• **ACTION ITEM**: According to the forum thread about pulling phone numbers from CSV files, in how many different directories are the CSVs located?

• **PROVIDED TEXT**:
☆ ☆ ☆ ☆ ☆ ☆ ☆

Take the 2-minute tour ×
Code Review Stack Exchange is a question and answer site for peer programmer code reviews. It's 100% free, no registration required.

(continuation from Speeding up and fixing phone numbers from CSVs with Regex)

I'm pulling all of the phone numbers from all CSVs in two different directories, outputting them in a single simple format to two different files, and then comparing those two files for which numbers are in one but not the other.

I'm failing in speed (of execution), style, and results. Here's what I was trying:

import csv
import re
import glob
import string

with open('Firstlist.csv', 'wb') as out:
    with open('Secondlist.csv', 'wb') as out2:
        with open('SecondnotinFirst.csv', 'wb') as out3:
            with open('FirstnotinSecond.csv', 'wb') as out4:
                seen = set()
                regex = re.compile(r'(\+?[2-9]\d{2}\)?[ -]?\d{3}[ -]?\d{4})')
                out_writer = csv.writer(out)
                out_writer.writerow([])
                csv_files = glob.glob('First\*.csv')
                for filename in csv_files:
                    with open(filename, 'rbU') as ifile:
                        read = csv.reader(ifile)
                        for row in read:
                            for column in row:
                                s1 = column.strip()
                                match = regex.search(s1)
                                if match:
                                    canonical_phone = re.sub(r'\D', '', match.group(0))
                                    if canonical_phone not in seen:
                                        seen.add(canonical_phone)
                for val in seen:
                    out_writer.writerow([val])

                seen2 = set()
                out_writer2 = csv.writer(out2)
                out_writer2.writerow([])

☆ ☆ ☆ ☆ ☆ ☆ ☆

• **GIVEN ENTRIES**:

Relaxed structures from a DFT study of these cases:
- TiCl4 adsorbed on a full inhibitor layer of butanethiol (bound by BuSH → C4H9S* + ½ H2; 5.6 per nm²) on bare TiN(100)
- the reaction TiCl4 → TiCl3* + Cl* at a full inhibitor layer of butanethiol (bound by BuSH → C4H9S* + ½ H2; 5.6 per nm²) on bare TiN(100)
- the reaction [C4H9S]* + TiCl4 → Cl* + [C4H9S]TiCl3* at a full inhibitor layer of butanethiol (bound by BuSH → C4H9S* + ½ H2; 5.6 per nm²) on bare TiN(100)
- TiCl4 adsorbed on a full inhibitor layer of butanethiol (bound by BuSH → C4H9S* + ½ H2; 5.6 per nm²), less one molecule per cell, on bare TiN(100)
- the reaction [C4H9S]* + TiCl4 → Cl* + [C4H9S]TiCl3 at a full inhibitor layer of butanethiol (bound by BuSH → C4H9S* + ½ H2; 5.6 per nm²), less one molecule per cell, on bare TiN(100)

They can include metastable forms and reference structures, such as a clean host or a free molecule. Learned potentials proposed many of the starting structures, and made any amorphous part.

A slab (C40Cl4H90N80S10Ti81), relaxed in r2SCAN+rVV10 with the first 80 atoms held:
305
Lattice="13.3585 0 0 0 13.3585 0 0 0 32.5" pbc="T T F"
N 0 0 6
N 6.679 0 6
Ti 4.676 0.668 6
Ti 11.355 0.668 6
N 2.672 1.336 6
N 9.351 1.336 6
Ti 0.668 2.004 6
Ti 7.347 2.004 6
N 5.343 2.672 6
N 12.023 2.672 6
Ti 3.34 3.34 6
Ti 10.019 3.34 6
N 1.336 4.008 6
N 8.015 4.008 6
Ti 6.011 4.676 6
Ti 12.691 4.676 6
N 4.008 5.343 6
N 10.687 5.343 6
Ti 2.004 6.011 6
Ti 8.683 6.011 6
N 0 6.679 6
N 6.679 6.679 6
Ti 4.676 7.347 6
Ti 11.355 7.347 6
N 2.672 8.015 6
N 9.351 8.015 6
Ti 0.668 8.683 6
Ti 7.347 8.683 6
N 5.343 9.351 6
N 12.023 9.351 6
Ti 3.34 10.019 6
Ti 10.019 10.019 6
N 1.336 10.687 6
N 8.015 10.687 6
Ti 6.011 11.355 6
Ti 12.691 11.355 6
N 4.008 12.023 6
N 10.687 12.023 6
Ti 2.004 12.691 6
Ti 8.683 12.691 6
Ti 0 0 8.112
Ti 6.679 0 8.112
N 4.676 0.668 8.112
N 11.355 0.668 8.112
Ti 2.672 1.336 8.112
Ti 9.351 1.336 8.112
N 0.668 2.004 8.112
N 7.347 2.004 8.112
Ti 5.343 2.672 8.112
Ti 12.023 2.672 8.112
N 3.34 3.34 8.112
N 10.019 3.34 8.112
Ti 1.336 4.008 8.112
Ti 8.015 4.008 8.112
N 6.011 4.676 8.112
N 12.691 4.676 8.112
Ti 4.008 5.343 8.112
Ti 10.687 5.343 8.112
N 2.004 6.011 8.112
N 8.683 6.011 8.112
Ti 0 6.679 8.112
Ti 6.679 6.679 8.112
N 4.676 7.347 8.112
N 11.355 7.347 8.112
Ti 2.672 8.015 8.112
Ti 9.351 8.015 8.112
N 0.668 8.683 8.112
N 7.347 8.683 8.112
Ti 5.343 9.351 8.112
Ti 12.023 9.351 8.112
N 3.34 10.019 8.112
N 10.019 10.019 8.112
Ti 1.336 10.687 8.112
Ti 8.015 10.687 8.112
N 6.011 11.355 8.112
N 12.691 11.355 8.112
Ti 4.008 12.023 8.112
Ti 10.687 12.023 8.112
N 2.004 12.691 8.112
N 8.683 12.691 8.112
Ti 4.661 0.661 10.236
Ti 11.367 0.673 10.223
Ti 0.654 1.996 10.236
Ti 7.359 2.009 10.223
Ti 3.351 3.345 10.224
Ti 10.005 3.332 10.236
Ti 5.997 4.668 10.236
Ti 12.702 4.681 10.223
Ti 1.99 6.004 10.236
Ti 8.695 6.017 10.223
Ti 11.341 7.34 10.236
Ti 4.687 7.353 10.223
Ti 0.68 8.689 10.223
Ti 7.333 8.676 10.235
Ti 3.325 10.012 10.236
Ti 10.031 10.025 10.223
Ti 12.677 11.347 10.236
Ti 6.023 11.361 10.222
Ti 2.015 12.696 10.223
Ti 8.67 12.683 10.236
N 6.673 0.009 10.266
N 2.665 1.345 10.267
N 9.355 1.325 10.27
N 5.347 2.661 10.269
N 12.016 2.68 10.266
N 1.34 3.997 10.269
N 8.009 4.016 10.266
N 10.691 5.332 10.269
N 4.001 5.352 10.267
N 6.683 6.668 10.269
N 13.352 6.688 10.266
N 2.676 8.004 10.269
N 9.344 8.024 10.266
N 12.027 9.34 10.269
N 5.337 9.36 10.266
N 1.329 10.696 10.267
N 8.019 10.676 10.269
N 4.011 12.012 10.269
N 10.681 12.031 10.267
N 0.004 13.348 10.27
N 4.606 0.635 12.294
N 11.414 0.698 12.256
N 0.598 1.971 12.294
N 7.407 2.034 12.255
N 9.949 3.306 12.293
N 3.399 3.369 12.258
N 5.942 4.643 12.293
N 12.75 4.706 12.256
N 1.934 5.978 12.293
N 8.742 6.041 12.255
N 11.285 7.314 12.292
N 4.735 7.377 12.255
N 7.276 8.65 12.29
N 0.729 8.714 12.255
N 3.27 9.986 12.292
N 10.079 10.049 12.257
N 12.622 11.322 12.294
N 6.072 11.386 12.254
N 2.063 12.721 12.257
N 8.614 12.658 12.294
Ti 6.672 0.022 12.376
Ti 9.365 1.312 12.373
Ti 2.663 1.358 12.378
Ti 5.358 2.649 12.373
Ti 12.015 2.693 12.376
Ti 1.35 3.985 12.374
Ti 8.007 4.029 12.376
Ti 10.701 5.321 12.372
Ti 3.999 5.365 12.376
Ti 6.693 6.656 12.372
Ti 13.351 6.7 12.375
Ti 2.686 7.993 12.372
Ti 9.342 8.037 12.375
Ti 12.037 9.328 12.372
Ti 5.335 9.373 12.374
Ti 1.328 10.709 12.377
Ti 8.029 10.665 12.372
Ti 4.021 12.001 12.372
Ti 10.679 12.044 12.377
Ti 0.014 13.336 12.374
S 10.283 0.074 14.511
S 6.273 1.416 14.509
S 2.255 2.752 14.514
S 11.609 4.083 14.508
S 7.602 5.425 14.508
S 3.596 6.761 14.507
S 12.946 8.088 14.503
S 8.92 9.433 14.505
S 4.93 10.773 14.501
S 0.926 12.102 14.514
H 10.768 7.252 15.125
H 6.731 8.623 15.135
H 4.096 0.6 15.166
H 0.076 1.937 15.17
H 9.431 3.262 15.158
H 5.424 4.608 15.162
H 1.418 5.945 15.164
H 2.754 9.957 15.167
H 12.112 11.282 15.181
H 8.109 12.611 15.173
C 5.051 0.75 15.681
C 1.031 2.087 15.686
C 10.385 3.413 15.676
C 6.379 4.757 15.678
C 2.373 6.097 15.68
C 11.712 7.415 15.657
C 7.681 8.77 15.661
C 3.713 10.105 15.677
C 13.071 11.424 15.69
C 9.066 12.76 15.685
H 1.392 1.102 15.99
H 10.748 2.428 15.978
H 6.74 3.771 15.98
H 2.735 5.114 15.986
H 12.077 6.436 15.973
H 8.036 7.784 15.967
H 4.076 9.12 15.977
H 0.076 10.435 15.978
H 9.43 11.774 15.983
H 5.413 13.123 15.984
H 9.788 5.281 16.547
H 1.784 7.972 16.542
H 11.107 9.293 16.497
H 7.064 10.633 16.531
H 8.483 1.27 16.566
H 4.466 2.622 16.552
H 0.445 3.96 16.554
H 5.788 6.626 16.552
H 3.131 11.977 16.551
H 12.482 13.281 16.596
C 11.515 8.34 16.847
C 8.905 0.314 16.892
C 4.888 1.668 16.883
C 0.866 3.007 16.887
C 10.216 4.329 16.878
C 6.215 5.673 16.881
C 2.208 7.021 16.877
C 7.51 9.689 16.861
C 3.56 11.024 16.878
C 12.917 12.325 16.907
H 9.895 0.531 17.31
H 5.877 1.887 17.302
H 1.855 3.227 17.305
H 11.204 4.555 17.297
H 7.204 5.896 17.297
H 3.197 7.244 17.294
H 12.491 8.558 17.297
H 8.498 9.932 17.265
H 4.553 11.248 17.285
H 0.551 12.548 17.316
H 9.634 7.489 17.447
H 8.352 3.491 17.548
H 3.02 0.838 17.551
H 12.356 2.179 17.558
H 4.351 4.836 17.555
H 0.345 6.184 17.551
H 5.666 8.83 17.564
H 1.701 10.196 17.576
H 11.065 11.468 17.585
H 7.037 12.839 17.558
C 10.598 7.739 17.904
C 4.01 1.056 17.968
C 13.346 2.399 17.975
C 9.342 3.713 17.964
C 5.342 5.059 17.969
C 1.332 6.415 17.968
C 6.66 9.065 17.962
C 2.697 10.415 17.977
C 12.058 11.69 17.995
C 8.027 13.057 17.976
H 4.43 0.09 18.266
H 0.407 1.434 18.279
H 9.766 2.748 18.262
H 5.767 4.094 18.267
H 1.759 5.455 18.279
H 11.021 6.791 18.255
H 7.101 8.106 18.253
H 3.121 9.449 18.272
H 12.49 10.724 18.277
H 8.448 12.09 18.272
H 9.955 9.619 18.791
H 3.434 2.914 18.94
H 12.774 4.266 18.937
H 8.763 5.57 18.938
H 4.76 6.915 18.94
H 0.733 8.28 18.913
H 6.087 10.919 18.943
H 2.14 12.277 18.95
H 11.479 0.171 19
H 7.451 1.554 18.951
C 10.381 8.66 19.094
C 7.884 0.583 19.206
C 3.866 1.944 19.197
C 13.202 3.295 19.199
C 9.198 4.6 19.194
C 5.198 5.947 19.197
C 1.178 7.319 19.183
C 6.526 9.95 19.194
C 2.575 11.307 19.205
C 11.918 12.557 19.239
H 2.148 7.529 19.644
H 11.329 8.873 19.594
H 7.502 10.14 19.649
H 8.856 0.769 19.671
H 4.838 2.131 19.662
H 0.815 3.481 19.665
H 10.17 4.791 19.656
H 6.171 6.14 19.658
H 3.555 11.495 19.651
H 12.892 12.738 19.701
H 9.707 8.21 19.827
H 3.222 1.48 19.947
H 8.558 4.135 19.946
H 0.541 6.862 19.942
H 7.241 0.117 19.956
H 12.555 2.837 19.951
H 4.559 5.482 19.95
H 5.893 9.482 19.951
H 1.944 10.847 19.966
H 11.285 12.074 19.987
Cl 13.181 9.787 21.651
Cl 11.611 6.561 21.804
Cl 9.749 9.534 22.619
Ti 11.706 8.558 22.711
Cl 12.315 8.356 24.795

A slab (C40Cl4H90N80S10Ti81), relaxed in r2SCAN+rVV10 with the first 80 atoms held:
305
Lattice="13.3585 0 0 0 13.3585 0 0 0 32.5" pbc="T T F"
N 0 0 6
N 6.679 0 6
Ti 4.676 0.668 6
Ti 11.355 0.668 6
N 2.672 1.336 6
N 9.351 1.336 6
Ti 0.668 2.004 6
Ti 7.347 2.004 6
N 5.343 2.672 6
N 12.023 2.672 6
Ti 3.34 3.34 6
Ti 10.019 3.34 6
N 1.336 4.008 6
N 8.015 4.008 6
Ti 6.011 4.676 6
Ti 12.691 4.676 6
N 4.008 5.343 6
N 10.687 5.343 6
Ti 2.004 6.011 6
Ti 8.683 6.011 6
N 0 6.679 6
N 6.679 6.679 6
Ti 4.676 7.347 6
Ti 11.355 7.347 6
N 2.672 8.015 6
N 9.351 8.015 6
Ti 0.668 8.683 6
Ti 7.347 8.683 6
N 5.343 9.351 6
N 12.023 9.351 6
Ti 3.34 10.019 6
Ti 10.019 10.019 6
N 1.336 10.687 6
N 8.015 10.687 6
Ti 6.011 11.355 6
Ti 12.691 11.355 6
N 4.008 12.023 6
N 10.687 12.023 6
Ti 2.004 12.691 6
Ti 8.683 12.691 6
Ti 0 0 8.112
Ti 6.679 0 8.112
N 4.676 0.668 8.112
N 11.355 0.668 8.112
Ti 2.672 1.336 8.112
Ti 9.351 1.336 8.112
N 0.668 2.004 8.112
N 7.347 2.004 8.112
Ti 5.343 2.672 8.112
Ti 12.023 2.672 8.112
N 3.34 3.34 8.112
N 10.019 3.34 8.112
Ti 1.336 4.008 8.112
Ti 8.015 4.008 8.112
N 6.011 4.676 8.112
N 12.691 4.676 8.112
Ti 4.008 5.343 8.112
Ti 10.687 5.343 8.112
N 2.004 6.011 8.112
N 8.683 6.011 8.112
Ti 0 6.679 8.112
Ti 6.679 6.679 8.112
N 4.676 7.347 8.112
N 11.355 7.347 8.112
Ti 2.672 8.015 8.112
Ti 9.351 8.015 8.112
N 0.668 8.683 8.112
N 7.347 8.683 8.112
Ti 5.343 9.351 8.112
Ti 12.023 9.351 8.112
N 3.34 10.019 8.112
N 10.019 10.019 8.112
Ti 1.336 10.687 8.112
Ti 8.015 10.687 8.112
N 6.011 11.355 8.112
N 12.691 11.355 8.112
Ti 4.008 12.023 8.112
Ti 10.687 12.023 8.112
N 2.004 12.691 8.112
N 8.683 12.691 8.112
Ti 4.662 0.661 10.232
Ti 11.366 0.674 10.22
Ti 0.654 1.997 10.232
Ti 7.358 2.009 10.22
Ti 3.351 3.345 10.22
Ti 10.005 3.333 10.232
Ti 5.997 4.668 10.232
Ti 12.702 4.681 10.22
Ti 1.99 6.004 10.232
Ti 8.694 6.016 10.22
Ti 11.341 7.34 10.231
Ti 4.686 7.353 10.22
Ti 0.679 8.688 10.22
Ti 7.333 8.676 10.231
Ti 3.325 10.012 10.231
Ti 10.03 10.024 10.22
Ti 12.676 11.348 10.231
Ti 6.022 11.36 10.22
Ti 2.015 12.696 10.219
Ti 8.669 12.684 10.232
N 6.673 0.008 10.265
N 2.665 1.344 10.265
N 9.354 1.326 10.267
N 5.347 2.662 10.267
N 12.016 2.68 10.265
N 1.339 3.998 10.267
N 8.009 4.016 10.265
N 10.69 5.333 10.267
N 4.001 5.351 10.265
N 6.683 6.669 10.267
N 13.352 6.687 10.265
N 2.675 8.005 10.267
N 9.345 8.023 10.264
N 12.026 9.341 10.267
N 5.337 9.359 10.265
N 1.329 10.695 10.264
N 8.019 10.677 10.267
N 4.011 12.013 10.267
N 10.68 12.031 10.265
N 0.003 13.349 10.267
N 4.606 0.636 12.289
N 11.412 0.698 12.256
N 0.598 1.972 12.289
N 7.405 2.033 12.256
N 9.949 3.307 12.289
N 3.398 3.369 12.255
N 5.941 4.643 12.288
N 12.748 4.705 12.257
N 1.934 5.979 12.289
N 8.741 6.041 12.256
N 11.285 7.315 12.288
N 4.733 7.377 12.256
N 0.725 8.713 12.256
N 7.276 8.651 12.287
N 3.268 9.986 12.285
N 10.078 10.049 12.254
N 12.62 11.322 12.287
N 6.07 11.384 12.257
N 2.062 12.721 12.255
N 8.613 12.658 12.288
Ti 6.669 0.021 12.375
Ti 9.363 1.312 12.373
Ti 2.661 1.358 12.375
Ti 5.356 2.648 12.373
Ti 12.012 2.694 12.376
Ti 1.349 3.984 12.373
Ti 8.004 4.03 12.375
Ti 10.7 5.319 12.373
Ti 3.997 5.366 12.375
Ti 6.692 6.655 12.372
Ti 13.347 6.702 12.375
Ti 2.684 7.991 12.372
Ti 9.341 8.036 12.373
Relaxed point defects in Sr4Zr4O11 (Pm)

Each is one defect in a periodic cell, named by the atoms that it adds and removes. Nearby atoms may have rearranged, and its site needn't be the most stable one. Unless it was free, the lattice is the bulk crystal's, which may come from another functional.

One Sr vacancy (O44Sr15Zr16, charge -2), loosely relaxed in r2SCAN:
75
Lattice="-11.6008 0 0.0013 -5.7916 8.2191 -5.8408 -5.7916 -8.2191 -5.8408" pbc="T T T"
O -15.765 -1.846 -10.216
O -15.762 1.851 -10.215
O -17.561 0.002 -9.059
O -12.05 0.002 -9.085
Zr -17.478 -2.044 -8.933
Zr -11.6 -2.036 -8.938
Zr -17.477 2.05 -8.934
Zr -11.6 2.042 -8.938
Sr -14.63 0.004 -8.773
O -13.293 -2.331 -7.707
O -13.294 2.334 -7.708
O -19.03 -2.44 -7.619
O -19.03 2.447 -7.623
O -16.186 -1.778 -7.253
O -16.188 1.781 -7.253
O -10.453 -1.867 -7.198
O -10.454 1.872 -7.198
Sr -17.489 -4.144 -6.165
Sr -11.705 -4.105 -6.211
O -14.076 0.002 -6.178
Sr -11.703 4.111 -6.211
Sr -17.493 4.151 -6.165
Zr -8.727 -2.003 -6.09
Zr -8.725 2.01 -6.092
Zr -14.532 -6.205 -6.002
Zr -8.738 -6.154 -6.003
Zr -14.527 -2.058 -6.033
Zr -14.527 2.063 -6.035
Zr -14.532 6.212 -6.002
Zr -8.739 6.161 -6.002
Sr -11.589 0.002 -5.853
Sr -17.388 0.002 -5.846
O -8.294 0.004 -5.832
O -12.884 -5.87 -4.772
O -12.89 -2.371 -4.778
O -7.074 -2.376 -4.77
O -12.889 2.375 -4.78
O -7.073 2.38 -4.771
O -12.89 5.869 -4.767
O -7.127 -5.847 -4.743
O -7.13 5.852 -4.74
O -15.884 -6.246 -4.491
O -15.885 6.248 -4.492
O -15.747 -1.787 -4.364
O -9.974 -1.82 -4.371
O -15.747 1.791 -4.366
O -9.974 1.826 -4.373
O -12.037 0.002 -3.266
O -6.2 0.002 -3.255
Sr -14.539 -4.097 -3.222
Sr -8.723 -4.083 -3.233
Sr -14.54 4.105 -3.223
Sr -8.726 4.09 -3.236
Zr -11.628 -2.065 -3.118
Zr -5.856 -2.071 -3.114
Zr -11.627 2.071 -3.117
Zr -5.854 2.075 -3.115
O -11.235 -4.109 -2.987
O -5.443 -4.105 -2.968
Sr -8.753 0.003 -3.03
O -11.236 4.114 -2.986
O -5.445 4.109 -2.968
Sr -2.966 0.004 -2.91
O -7.467 -2.329 -1.852
O -7.47 2.333 -1.857
O -13.273 -2.322 -1.841
O -13.274 2.328 -1.843
O -10.37 -1.723 -1.47
O -10.369 1.725 -1.469
O -4.58 -1.734 -1.437
O -4.581 1.74 -1.436
O -8.271 0.003 -0.429
O -2.49 0.003 -0.318
Sr -11.606 0.003 -0.035
Sr -5.82 0.006 -0.006

One Zr vacancy (O44Sr16Zr15, charge +4), loosely relaxed in r2SCAN:
75
Lattice="-11.6008 0 0.0013 -5.7916 8.2191 -5.8408 -5.7916 -8.2191 -5.8408" pbc="T T T"
O -14.525 -0.02 -11.484
O -21.56 -1.986 -10.219
O -21.311 1.799 -10.008
O -17.567 -0.229 -9.187
O -11.91 -0.112 -9.05
Zr -11.589 -2.166 -8.951
Sr -20.144 -0.239 -8.984
Zr -11.605 1.942 -8.953
Zr -17.421 -2.213 -8.942
Sr -14.49 -0.29 -8.858
O -17.226 4.114 -8.712
O -13.515 2.078 -7.893
O -19.104 -2.524 -7.692
O -13.281 -2.346 -7.704
O -16.165 -1.95 -7.261
O -10.403 -2.037 -7.237
O -10.503 1.762 -7.145
O -8.308 -0.05 -6.367
O -8.701 3.914 -6.42
Zr -8.607 -6.222 -6.163
Sr -11.621 -4.139 -6.22
O -14.982 3.967 -6.204
Sr -17.499 4.09 -6.152
Sr -11.463 4.131 -6.18
Zr -14.706 -6.353 -6.094
Sr -17.377 -4.107 -6.095
O -14.299 -0.045 -6.124
Zr -14.509 -2.167 -6.036
Zr -8.708 -2.166 -6.038
Sr -11.639 -0.228 -5.962
Zr -14.313 2.018 -5.974
Zr -14.507 6.054 -6.034
Zr -8.71 6.059 -6.036
O -14.717 -4.287 -5.908
Zr -8.816 1.887 -5.909
Sr -11.523 8.009 -5.906
Sr -5.96 7.977 -5.882
Sr -5.806 -0.194 -5.843
O -14.036 8.147 -5.841
O -9.116 -4.283 -5.705
O -6.934 -6.092 -4.917
O -6.991 2.122 -4.908
O -12.761 2.385 -4.859
O -12.861 -2.376 -4.794
O -7.028 -2.3 -4.823
O -7.094 5.829 -4.754
O -12.942 5.612 -4.733
O -15.749 1.762 -4.45
O -15.749 -1.987 -4.363
O -9.919 -1.812 -4.374
O -10.011 5.848 -4.448
O -9.829 1.802 -4.242
O -12.005 -0.016 -3.443
Sr -14.54 4.051 -3.319
Sr -14.535 -4.04 -3.215
O -6.102 -0.1 -3.206
Sr -8.854 -4.098 -3.094
Zr -5.831 -2.166 -3.114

☆ ☆ ☆ ☆ ☆ ☆ ☆

• **SOLVED PROBLEM**: The CSVs are located in two different directories.